What’s The Difference Between High Impedance and Low Impedance Fuel Injectors?

If you're shopping for replacement fuel injectors, you've probably noticed that there are two types of impedance ratings - high-impedance and low-impedance. The fuel injector's impedance relates to the electric current used - i.e. the amperage and resistance used by the injector to deliver fuel to the combustion chambers.

Most OEM engines use high-impedance fuel injectors, but it's important to know the difference. Using the wrong kind of fuel injectors will lead to performance issues and could cause problems with your vehicle's ECU and other engine management electronics.

With that in mind, let's look at the differences in fuel injector impedance and its application.
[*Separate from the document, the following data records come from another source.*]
DFT results

With scalar-relativistic r2SCAN, we obtain for the Co–Re pair (neutral atoms, isolated) (lowest electronic state found, the interaction energy over the bare nuclei's repulsion) (remark: not checked against measurements) a screening function (0.3 Å apart) of 0.113, a screening function (0.35 Å apart) of 0.0872, a screening function (0.4 Å apart) of 0.0672, a screening function (0.45 Å apart) of 0.0527, a screening function (0.5 Å apart) of 0.0419 and a screening function (0.6 Å apart) of 0.0270.
Calculations on the Al–Rb pair (neutral atoms, isolated) (lowest electronic state found, the interaction energy over the bare nuclei's repulsion) with scalar-relativistic r2SCAN (remark: not checked against measurements) yield a screening function (0.5 Å apart) of 0.0727, a screening function (0.6 Å apart) of 0.0498, a screening function (0.7 Å apart) of 0.0346, a screening function (0.8 Å apart) of 0.0254, a screening function (0.9 Å apart) of 0.0194 and a screening function (1 Å apart) of 0.0151.
Calculations on an isolated pair of neutral S and Nb atoms (lowest electronic state found, the interaction energy over the bare nuclei's repulsion) with scalar-relativistic r2SCAN (remark: not checked against measurements) yield a screening function (1.1 Å apart) of 0.00832, a screening function (1.2 Å apart) of 0.00576, a screening function (1.3 Å apart) of 0.00383, a screening function (1.4 Å apart) of 0.00237, a screening function (1.5 Å apart) of 0.00127 and a screening function (1.6 Å apart) of 0.000450.
Calculations on the Be–Nb pair (neutral atoms, isolated) (lowest electronic state found, the interaction energy over the bare nuclei's repulsion) with scalar-relativistic r2SCAN (remark: not checked against measurements) yield a screening function (0.35 Å apart) of 0.149, a screening function (0.4 Å apart) of 0.121, a screening function (0.45 Å apart) of 0.0987, a screening function (0.5 Å apart) of 0.0811, a screening function (0.6 Å apart) of 0.0566 and a screening function (0.7 Å apart) of 0.0405.
With scalar-relativistic r2SCAN, we obtain for the Mn–Ir pair (neutral atoms, isolated) (lowest electronic state found, the interaction energy over the bare nuclei's repulsion) (remark: not checked against measurements; lacks spin-orbit coupling, which matters here) a screening function (1 Å apart) of 0.00492, a screening function (1.1 Å apart) of 0.00321, a screening function (1.2 Å apart) of 0.00205, a screening function (1.3 Å apart) of 0.00126, a screening function (1.4 Å apart) of 0.000748 and a screening function (1.5 Å apart) of 0.000419.
With scalar-relativistic r2SCAN, we obtain for an isolated pair of neutral Zn and Ba atoms (lowest electronic state found, the interaction energy over the bare nuclei's repulsion) (remark: not checked against measurements) a screening function (1.3 Å apart) of 0.00272, a screening function (1.4 Å apart) of 0.00201, a screening function (1.5 Å apart) of 0.00148, a screening function (1.6 Å apart) of 0.00110, a screening function (1.8 Å apart) of 0.000616 and a screening function (2 Å apart) of 0.000350.
With scalar-relativistic r2SCAN, we obtain for the O–Ir pair (neutral atoms, isolated) (lowest electronic state found, the interaction energy over the bare nuclei's repulsion) (remark: not checked against measurements; lacks spin-orbit coupling, which matters here) a screening function (1.4 Å apart) of -0.000310 and a screening function (1.5 Å apart) of -0.000694.
With scalar-relativistic r2SCAN, we obtain for the Ne–Pb pair (neutral atoms, isolated) (lowest electronic state found, the interaction energy over the bare nuclei's repulsion) (remark: not checked against measurements; lacks spin-orbit coupling, which matters here) a screening function (2.6 Å apart) of 1.1e-05 and a screening function (2.8 Å apart) of -2.27e-06.
With scalar-relativistic r2SCAN, we obtain for an isolated pair of neutral Sc and Ti atoms (lowest electronic state found, the interaction energy over the bare nuclei's repulsion) (remark: not checked against measurements; r2SCAN's free Ti atom has a configuration that isn't the lowest in CCSD(T)) a screening function (0.8 Å apart) of 0.0214, a screening function (0.9 Å apart) of 0.0151, a screening function (1 Å apart) of 0.0107, a screening function (1.1 Å apart) of 0.00746, a screening function (1.2 Å apart) of 0.00511 and a screening function (1.3 Å apart) of 0.00336.
With scalar-relativistic r2SCAN, we obtain for the Al–V pair (neutral atoms, isolated) (lowest electronic state found, the interaction energy over the bare nuclei's repulsion) (remark: not checked against measurements; r2SCAN's free V atom has a configuration that isn't the lowest in CCSD(T)) a screening function (1.4 Å apart) of 0.00377, a screening function (1.5 Å apart) of 0.00266, a screening function (1.6 Å apart) of 0.00186, a screening function (1.8 Å apart) of 0.000593, a screening function (2 Å apart) of -0.000240 and a screening function (2.2 Å apart) of -0.000725.
With scalar-relativistic r2SCAN, we obtain for an isolated pair of neutral In and Sb atoms (lowest electronic state found, the interaction energy over the bare nuclei's repulsion) (remark: not checked against measurements) a screening function (1.4 Å apart) of 0.00189, a screening function (1.5 Å apart) of 0.00132, a screening function (1.6 Å apart) of 0.000913, a screening function (1.8 Å apart) of 0.000411, a screening function (2 Å apart) of 0.000149 and a screening function (2.2 Å apart) of 1.04e-05.
With scalar-relativistic r2SCAN, we obtain for the Tc–W pair (neutral atoms, isolated) (lowest electronic state found, the interaction energy over the bare nuclei's repulsion) (remark: not checked against measurements) a screening function (0.8 Å apart) of 0.0109, a screening function (0.9 Å apart) of 0.00720 and a screening function (1 Å apart) of 0.00471.
With scalar-relativistic r2SCAN, we obtain for the As–Ta pair (neutral atoms, isolated) (lowest electronic state found, the interaction energy over the bare nuclei's repulsion) (remark: not checked against measurements) a screening function (0.35 Å apart) of 0.0839, a screening function (0.4 Å apart) of 0.0650, a screening function (0.45 Å apart) of 0.0513, a screening function (0.5 Å apart) of 0.0410, a screening function (0.6 Å apart) of 0.0260 and a screening function (0.7 Å apart) of 0.0166.
Calculations on an isolated pair of neutral Cr and Tl atoms (lowest electronic state found, the interaction energy over the bare nuclei's repulsion) with scalar-relativistic r2SCAN (remark: not checked against measurements; lacks spin-orbit coupling, which matters here) yield a screening function (1.6 Å apart) of 0.000945, a screening function (1.8 Å apart) of 0.000446, a screening function (2 Å apart) of 0.000183, a screening function (2.2 Å apart) of 4.77e-05, a screening function (2.4 Å apart) of -3.01e-05 and a screening function (2.6 Å apart) of -7.55e-05.
Calculations on the O–Co pair (neutral atoms, isolated) (lowest electronic state found, the interaction energy over the bare nuclei's repulsion) with scalar-relativistic r2SCAN (remark: not checked against measurements) yield a screening function (0.4 Å apart) of 0.111, a screening function (0.45 Å apart) of 0.0870, a screening function (0.5 Å apart) of 0.0675 and a screening function (0.6 Å apart) of 0.0411.
Calculations on an isolated pair of neutral Si and Fe atoms (lowest electronic state found, the interaction energy over the bare nuclei's repulsion) with scalar-relativistic r2SCAN (remark: not checked against measurements) yield a screening function (0.2 Å apart) of 0.267, a screening function (0.25 Å apart) of 0.214, a screening function (0.3 Å apart) of 0.168, a screening function (0.35 Å apart) of 0.132, a screening function (0.4 Å apart) of 0.106 and a screening function (0.45 Å apart) of 0.0857.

High Impedance Fuel Injectors

High-impedance injectors use a low-amp current with an impedance of 10.9 to 16.8 ohms. The low-amp current keeps the injector cooler making it more reliable, improving the longevity of the injector and your engine's electronics. Most cars use high-impedance injectors for these reasons and they are the most common type of injector on cars made today.

Low Impedance Fuel Injectors

Also called peak-and-hold injectors, low-impedance injectors receive a more powerful electrical signal with a lower impedance of 2.3 to 4.5 ohms. This type of injector runs hotter but is more responsive, opening and closing quicker than a high-impedance fuel injector. Low-impedance fuel injectors were more common in the 1980s and 1990s. They were used predominantly on turbocharged cars of those eras, but are still used today in some aftermarket and race engines.

Which Is Better?

The answer to which type of fuel injector is better depends on the application. Just about every production vehicle made in the past 25 years uses high-impedance fuel injectors as OEM equipment because of their reliability and longevity. Any benefit to switching to low-impedance fuel injectors would be extremely minimal and not worth the cost or effort.

Where low-impedance fuel injectors have an advantage is in race engines or any application where higher fuel demands are required for performance. However, there is more to it than just adding low-impedance fuel injectors. You also have to make sure your ECU and ignition system can handle the electrical load and additional heat generated by that load. If not, you will eventually fry your electronics due to the additional current and heat buildup.